By contrast, Chinese courts have generally been unwilling to enforce interim measures except for domestic arbitrations or international arbitrations handled by China’s domestic provider, the China International Economic and Trade Arbitration Commission (“CIETAC”). Parties outside Chinaare sometimes reluctant to use CIETAC as its list of arbitrators are viewed as friendly to Chinese parties.

On April 2, 2019, however, China entered into an arrangement with the Hong Kong International Arbitration Centre (“HKIAC”) whereby Chinese courts are empowered to grant interim measures in support of HKAIC arbitrations. As a practical matter, these will likely be limited to measures intended to preserve assets or property for a final award.

This new arrangement between the Chinese courts and the HKIAC provides for an important additional option when selecting the seat of arbitration. While many foreign parties generally try to avoid arbitration in mainland China, they often feel far more confident with a HKIAC-administered arbitration, due to the favorable treatment of arbitration by Hong Kong law and the Hong Kong courts. In 2018, the HKIAC saw 265 new arbitrations submitted to it, including nearly 40% that did not involve parties from Hong Kong. Particularly for companies from Europe and the United States doing business with Chinese entities, this presents a strong option for an arbitration based in Asia, with the protections needed for interim and other relief, but not itself based in mainland China.

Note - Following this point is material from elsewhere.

0.7057], ["O", 0.4505, 0.8219, 0.8073], ["O", 0.1699, 0.129, 0.7458], ["O", 0.5025, 0.3071, 0.4878], ["Si", 0.3968, 0.9214, 0.7037], ["O", 0.7701, 0.103, 0.942], ["Mg", 0.2596, 0.5624, 0.7154], ["O", 0.7978, 0.7484, 0.4946], ["Si", 0.4696, 0.836, 0.5715], ["O", 0.1975, 0.4669, 0.5978], ["Si", 0.7093, 0.7641, 0.8686], ["O", 0.7973, 0.6553, 0.8624], ["O", 0.3629, 0.5783, 0.9478], ["Si", 0.9538, 0.2568, 0.4863], ["O", 0.9441, 0.2344, 0.8589], ["O", 0.148, 0.1277, 0.8219], ["Si", 0.7951, 0.0329, 0.4745], ["O", 0.1228, 0.151, 0.899], ["O", 0.028, 0.6833, 0.4843], ["O", 0.5755, 0.7146, 0.8676], ["O", 0.728, 0.0663, 0.8665], ["O", 0.7575, 0.7794, 0.6757], ["O", 0.2277, 0.3426, 0.9222], ["O", 0.3852, 0.1996, 0.6196], ["Si", 0.6708, 0.3363, 0.5872], ["Si", 0.0794, 0.7273, 0.9302], ["O", 0.3308, 0.8554, 0.5527], ["O", 0.4247, 0.5405, 0.7334], ["O", 0.3151, 0.6115, 0.5696], ["O", 0.9356, 0.8093, 0.6257], ["Mg", 0.392, 0.4371, 0.7861], ["Si", 0.9032, 0.2425, 0.7442], ["Si", 0.1756, 0.122, 0.4898], ["Si", 0.6146, 0.3609, 0.9298], ["Si", 0.1664, 0.0468, 0.7056], ["Si", 0.6924, 0.4021, 0.7657], ["O", 0.918, 0.3341, 0.4456], ["O", 0.9495, 0.7154, 0.5553], ["O", 0.3446, 0.0358, 0.7948], ["O", 0.3714, 0.6922, 0.8689], ["Si", 0.8424, 0.4388, 0.5394], ["O", 0.6333, 0.6692, 0.974], ["Si", 0.8715, 0.98, 0.7598], ["O", 0.8084, 0.0402, 0.7983], ["Si", 0.2245, 0.9469, 0.5641], ["Si", 0.2492, 0.1406, 0.7872], ["O", 0.548, 0.5287, 0.4596]]}, "structure_after_r2scan": {"lattice_angstrom": [[11.355, 0.0, 0.0], [0.0, 11.355, 0.0], [0.0, 0.0, 33.597]], "sites_fractional": [["Ga", 0.9957, 0.9945, 0.4185], ["In", 0.2652, 0.2646, 0.4176], ["Ga", 0.9864, 0.4625, 0.4176], ["In", 0.2751, 0.7791, 0.4255], ["Ga", 0.4986, 0.9988, 0.4338], ["In", 0.7525, 0.2396, 0.4163], ["Ga", 0.4877, 0.5009, 0.4106], ["In", 0.7706, 0.7693, 0.4312], ["P", 0.1111, 0.3586, 0.3752], ["P", 0.3954, 0.121, 0.3828], ["P", 0.1117, 0.8618, 0.3818], ["P", 0.3795, 0.6384, 0.377], ["P", 0.6142, 0.3694, 0.3785], ["P", 0.8921, 0.1229, 0.3752], ["P", 0.6165, 0.8704, 0.3866], ["P", 0.8808, 0.6206, 0.386], ["Ga", 0.9982, 0.2443, 0.3335], ["In", 0.2484, 0.9986, 0.3405], ["Ga", 0.9974, 0.7428, 0.3387], ["In", 0.2474, 0.5002, 0.3379], ["Ga", 0.4973, 0.2446, 0.3369], ["In", 0.7446, 0.9922, 0.3395], ["Ga", 0.5057, 0.7546, 0.3383], ["In", 0.7505, 0.503, 0.3384], ["P", 0.1144, 0.125, 0.2957], ["P", 0.3856, 0.375, 0.2957], ["P", 0.1144, 0.625, 0.2957], ["P", 0.3856, 0.875, 0.2957], ["P", 0.6144, 0.125, 0.2957], ["P", 0.8856, 0.375, 0.2957], ["P", 0.6144, 0.625, 0.2957], ["P", 0.8856, 0.875, 0.2957], ["Ga", 0.0, 0.0, 0.2535], ["In", 0.25, 0.25, 0.2535], ["Ga", 0.0, 0.5, 0.2535], ["In", 0.25, 0.75, 0.2535], ["Ga", 0.5, 0.0, 0.2535], ["In", 0.75, 0.25, 0.2535], ["Ga", 0.5, 0.5, 0.2535], ["In", 0.75, 0.75, 0.2535], ["P", 0.1144, 0.375, 0.2112], ["P", 0.3856, 0.125, 0.2112], ["P", 0.1144, 0.875, 0.2112], ["P", 0.3856, 0.625, 0.2112], ["P", 0.6144, 0.375, 0.2112], ["P", 0.8856, 0.125, 0.2112], ["P", 0.6144, 0.875, 0.2112], ["P", 0.8856, 0.625, 0.2112], ["Ga", 0.0, 0.25, 0.169], ["In", 0.25, 0.0, 0.169], ["Ga", 0.0, 0.75, 0.169], ["In", 0.25, 0.5, 0.169], ["Ga", 0.5, 0.25, 0.169], ["In", 0.75, 0.0, 0.169], ["Ga", 0.5, 0.75, 0.169], ["In", 0.75, 0.5, 0.169], ["P", 0.1144, 0.125, 0.1267], ["P", 0.3856, 0.375, 0.1267], ["P", 0.1144, 0.625, 0.1267], ["P", 0.3856, 0.875, 0.1267], ["P", 0.6144, 0.125, 0.1267], ["P", 0.8856, 0.375, 0.1267], ["P", 0.6144, 0.625, 0.1267], ["P", 0.8856, 0.875, 0.1267], ["Ga", 0.9949, 0.005, 0.084], ["In", 0.2386, 0.2643, 0.0847], ["Ga", 0.999, 0.504, 0.0831], ["In", 0.2423, 0.7582, 0.0843], ["Ga", 0.4987, 0.0013, 0.0849], ["In", 0.7511, 0.2499, 0.084], ["Ga", 0.4986, 0.4992, 0.0862], ["In", 0.7433, 0.7561, 0.0828], ["P", 0.1232, 0.3993, 0.038], ["P", 0.3698, 0.1278, 0.0477], ["P", 0.1019, 0.8812, 0.0394], ["P", 0.3844, 0.6285, 0.0469], ["P", 0.6076, 0.372, 0.0437], ["P", 0.881, 0.1251, 0.0376], ["P", 0.6076, 0.8824, 0.0428], ["P", 0.8764, 0.6201, 0.0402], ["Ga", 0.0113, 0.2559, 0.0051], ["In", 0.2307, 0.0216, 0.0006], ["Ga", 0.962, 0.7712, 0.0], ["In", 0.2577, 0.5493, 0.9912], ["Ga", 0.4948, 0.2316, 0.0043], ["In", 0.7278, 0.0099, 0.9935], ["Ga", 0.4799, 0.7297, 0.9935], ["In", 0.7275, 0.5027, 0.9978], ["O", 0.2847, 0.337, 0.5569], ["O", 0.2093, 0.5264, 0.8832], ["O", 0.463, 0.9482, 0.7387], ["Si", 0.4312, 0.4362, 0.4805], ["O", 0.5003, 0.7503, 0.5366], ["Si", 0.8925, 0.6779, 0.5099], ["O", 0.8106, 0.6772, 0.744], ["O", 0.3534, 0.4983, 0.5141], ["O", 0.5296, 0.0369, 0.9109], ["Mg", 0.1222, 0.3244, 0.7548], ["Si", 0.7715, 0.7352, 0.6317], ["O", 0.9024, 0.4886, 0.7181], ["O", 0.1709, 0.7485, 0.8995], ["Mg", 0.5974, 0.0682, 0.5443], ["O", 0.1117, 0.5162, 0.4447], ["Si", 0.7086, 0.759, 0.7225], ["O", 0.9564, 0.287, 0.7759], ["O", 0.8791, 0.4927, 0.5777], ["O", 0.3987, 0.8828, 0.4485], ["O", 0.5326, 0.9433, 0.5735], ["O", 0.0746, 0.8862, 0.5743], ["O", 0.5435, 0.0816, 0.9847], ["O", 0.699, 0.7596, 0.5928], ["O", 0.769, 0.4692, 0.784], ["O", 0.2803, 0.6176, 0.6514], ["O", 0.5463, 0.0111, 0.8093], ["O", 0.1737, 0.0377, 0.5282], ["O", 0.4931, 0.8593, 0.9604], ["O", 0.8632, 0.9332, 0.4474], ["Si", 0.1184, 0.2366, 0.9357], ["Si", 0.2132, 0.6583, 0.8654], ["O", 0.5003, 0.3549, 0.5871], ["O", 0.852, 0.444, 0.8794], ["O", 0.7038, 0.8592, 0.8351], ["O", 0.7904, 0.5948, 0.6409], ["Si", 0.1114, 0.5973, 0.7828], ["Si", 0.2971, 0.0922, 0.6408], ["O", 0.0727, 0.2342, 0.4935], ["O", 0.9715, 0.5579, 0.79], ["O", 0.2432, 0.9329, 0.7176], ["Si", 0.4509, 0.6935, 0.8276], ["O", 0.2708, 0.257, 0.778], ["O", 0.665, 0.2013, 0.5673], ["Si", 0.1236, 0.6, 0.4828], ["O", 0.3915, 0.7857, 0.6886], ["O", 0.9893, 0.2957, 0.9493], ["Si", 0.9984, 0.7763, 0.5917], ["O", 0.8708, 0.1337, 0.4816], ["O", 0.33, 0.0251, 0.9514], ["Si", 0.2031, 0.5996, 0.6101], ["O", 0.62, 0.2563, 0.8977], ["O", 0.9992, 0.8088, 0.9487], ["O", 0.7135, 0.9728, 0.5113], ["O", 0.2403, 0.0221, 0.6038], ["O", 0.4936, 0.0743, 0.4847], ["Si", 0.4383, 0.9492, 0.7863], ["O", 0.4859, 0.3262, 0.9602], ["O", 0.9452, 0.8836, 0.7686], ["Si", 0.6798, 0.9972, 0.8254], ["Mg", 0.8463, 0.2937, 0.9119], ["O", 0.4159, 0.1613, 0.5487], ["Si", 0.2326, 0.3872, 0.8751], ["Mg", 0.5154, 0.4207, 0.845], ["O", 0.5856, 0.689, 0.7332], ["O", 0.5063, 0.5973, 0.6675], ["O", 0.1535, 0.6701, 0.8222], ["Si", 0.4096, 0.6921, 0.6533], ["O", 0.7177, 0.3841, 0.9501], ["O", 0.7984, 0.8245, 0.9827], ["O", 0.6817, 0.4232, 0.5434], ["O", 0.6934, 0.8024, 0.9129], ["Si", 0.8609, 0.5526, 0.7579], ["O", 0.5473, 0.4725, 0.9008], ["Si", 0.416, 0.1799, 0.5008], ["Mg", 0.4638, 0.6235, 0.908], ["O", 0.2838, 0.1821, 0.4791], ["Si", 0.9801, 0.4004, 0.6902], ["Si", 0.3887, 0.2697, 0.5808], ["O", 0.6166, 0.4618, 0.7239], ["O", 0.6823, 0.0857, 0.4418], ["O", 0.8842, 0.3237, 0.5254], ["Si", 0.8282, 0.4716, 0.6221], ["O", 0.3936, 0.0104, 0.6641], ["O", 0.1243, 0.6715, 0.7417], ["Si", 0.4676, 0.9968, 0.9524], ["O", 0.1908, 0.4807, 0.7765], ["O", 0.5591, 0.3587, 0.793], ["O", 0.7383, 0.2731, 0.7468], ["Si", 0.0591, 0.1988, 0.8561], ["O", 0.8695, 0.0849, 0.7332], ["Si", 0.6477, 0.1147, 0.9053], ["Si", 0.8602, 0.5777, 0.8936], ["O", 0.8079, 0.6158, 0.9385], ["O", 0.1163, 0.0499, 0.4499], ["O", 0.9387, 0.2681, 0.7007], ["Si", 0.2392, 0.4745, 0.5526], ["Si", 0.7326, 0.7338, 0.9529], ["O", 0.456, 0.564, 0.8107], ["Mg", 0.3602, 0.6765, 0.5196], ["Si", 0.5225, 0.5679, 0.7156], ["Mg", 0.9014, 0.3747, 0.8247], ["O", 0.4291, 0.7618, 0.6129], ["O", 0.1429, 0.1746, 0.9792], ["O", 0.8533, 0.5412, 0.504], ["O", 0.1953, 0.123, 0.6725], ["Mg", 0.6662, 0.8162, 0.5406], ["O", 0.1172, 0.3337, 0.8518], ["O", 0.0374, 0.9495, 0.692], ["O", 0.0965, 0.6902, 0.6113], ["O", 0.725, 0.8886, 0.7416], ["O", 0.9427, 0.4238, 0.6452], ["O", 0.1105, 0.6253, 0.9681], ["O", 0.7184, 0.3796, 0.6185], ["Mg", 0.0482, 0.8231, 0.73], ["O", 0.2377, 0.6867, 0.4783], ["O", 0.9939, 0.6215, 0.8977], ["O", 0.3604, 0.4113, 0.4373], ["O", 0.3516, 0.3715, 0.8509], ["O", 0.1318, 0.5158, 0.5219], ["O", 0.1166, 0.4168, 0.7022], ["O", 0.4303, 0.8116, 0.802], ["O", 0.1354, 0.1093, 0.7468], ["O", 0.4771, 0.3058, 0.4921], ["Si", 0.3766, 0.9211, 0.7017], ["O", 0.7472, 0.1098, 0.94], ["Mg", 0.2294, 0.548, 0.7129], ["O", 0.7782, 0.7485, 0.4931], ["Si", 0.4474, 0.8346, 0.5714], ["O", 0.1663, 0.4684, 0.5977], ["Si", 0.6909, 0.7585, 0.8668], ["O", 0.7885, 0.6577, 0.8615], ["O", 0.3873, 0.6346, 0.9578], ["Si", 0.9339, 0.2602, 0.4873], ["O", 0.9212, 0.2286, 0.8594], ["O", 0.1247, 0.1203, 0.8229], ["Si", 0.7767, 0.027, 0.4733], ["O", 0.0998, 0.1458, 0.8996], ["O", 0.0097, 0.6897, 0.4822], ["O", 0.5598, 0.7026, 0.8612], ["O", 0.7026, 0.0744, 0.8642], ["O", 0.7211, 0.7776, 0.675], ["O", 0.2184, 0.3312, 0.9213], ["O", 0.3545, 0.2109, 0.6228], ["Si", 0.6422, 0.3322, 0.5801], ["Si", 0.0696, 0.7011, 0.9293], ["O", 0.3076, 0.8591, 0.5552], ["O", 0.3938, 0.5267, 0.7313], ["O", 0.2893, 0.6103, 0.5702], ["O", 0.9032, 0.7979, 0.626], ["Mg", 0.362, 0.4186, 0.784], ["Si", 0.8737, 0.2242, 0.7414], ["Si", 0.1545, 0.1173, 0.4897], ["Si", 0.588, 0.3637, 0.9291], ["Si", 0.1402, 0.032, 0.7054], ["Si", 0.6625, 0.3854, 0.7619], ["O", 0.9017, 0.3376, 0.4465], ["O", 0.9297, 0.7218, 0.5533], ["O", 0.3179, 0.023, 0.7945], ["O", 0.3528, 0.6911, 0.8639], ["Si", 0.8207, 0.4455, 0.5376], ["O", 0.628, 0.6599, 0.9763], ["Si", 0.8382, 0.9669, 0.7587], ["O", 0.7809, 0.0374, 0.7964], ["Si", 0.1994, 0.949, 0.5658], ["Si", 0.2209, 0.1265, 0.7865], ["O", 0.5303, 0.5255, 0.4631]]}, "definitions": "The barrier for holes is the channel's valence edge less the insulator's, and that for electrons is the insulator's conduction edge less the channel's. By our own rule, the glass's valence edge passes over one filled level for every 20 anions, which in oxides usually puts it 0.2 to 0.7 eV under the highest, and with nitrogen can put it further. Its conduction edge passes over up to as many empty levels that are spread over fewer than ten atoms.", "run_times": ["r²SCAN and HSE06 on the channel's crystal in our DFT code (8 atoms): 85 s on 16 vCPUs (Intel Xeon).", "melt, quench and vibrations of the glass with PET-MAD, 6 runs (112 atoms): 4,597 to 8,632 s each on 4 vCPUs (AMD EPYC).", "r²SCAN relaxation of the glass in our DFT code, 6 runs (112 atoms): 106 to 1,488 s each on 16 vCPUs (AMD EPYC, Intel Xeon).", "levels of the glass in our DFT code, once with HSE06 and twice with dielectric-dependent PBE0, 6 runs (112 atoms): 199 to 477 s each on 16 vCPUs (AMD EPYC, Intel Xeon).", "melt and quench of the insulator on the channel with PET-MAD, 10 runs (254 atoms): 724 to 1,937 s each on 16 vCPUs (AMD EPYC, Intel Xeon).", "r²SCAN relaxation of the stack in our DFT code, 10 runs (254 atoms): 180 to 504 s each on 16 vCPUs (AMD EPYC)."]}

There is, however, a note of caution recently regarding Hong Kong, due to the continuing months of protest there against the Chinese government. While the rules for arbitration in Hong Kong were strengthened in April 2019, there is tremendous uncertainty regarding how the protests will be resolved and how the Chinese government will treat Hong Kong going forward. It is to be hoped that Hong Kong can maintain its position as a bastion for the rule of law in China but, for now, its future is uncertain. Parties doing business with Chinese companies would be wise to consider all of these factors in determining where to seat their arbitrations.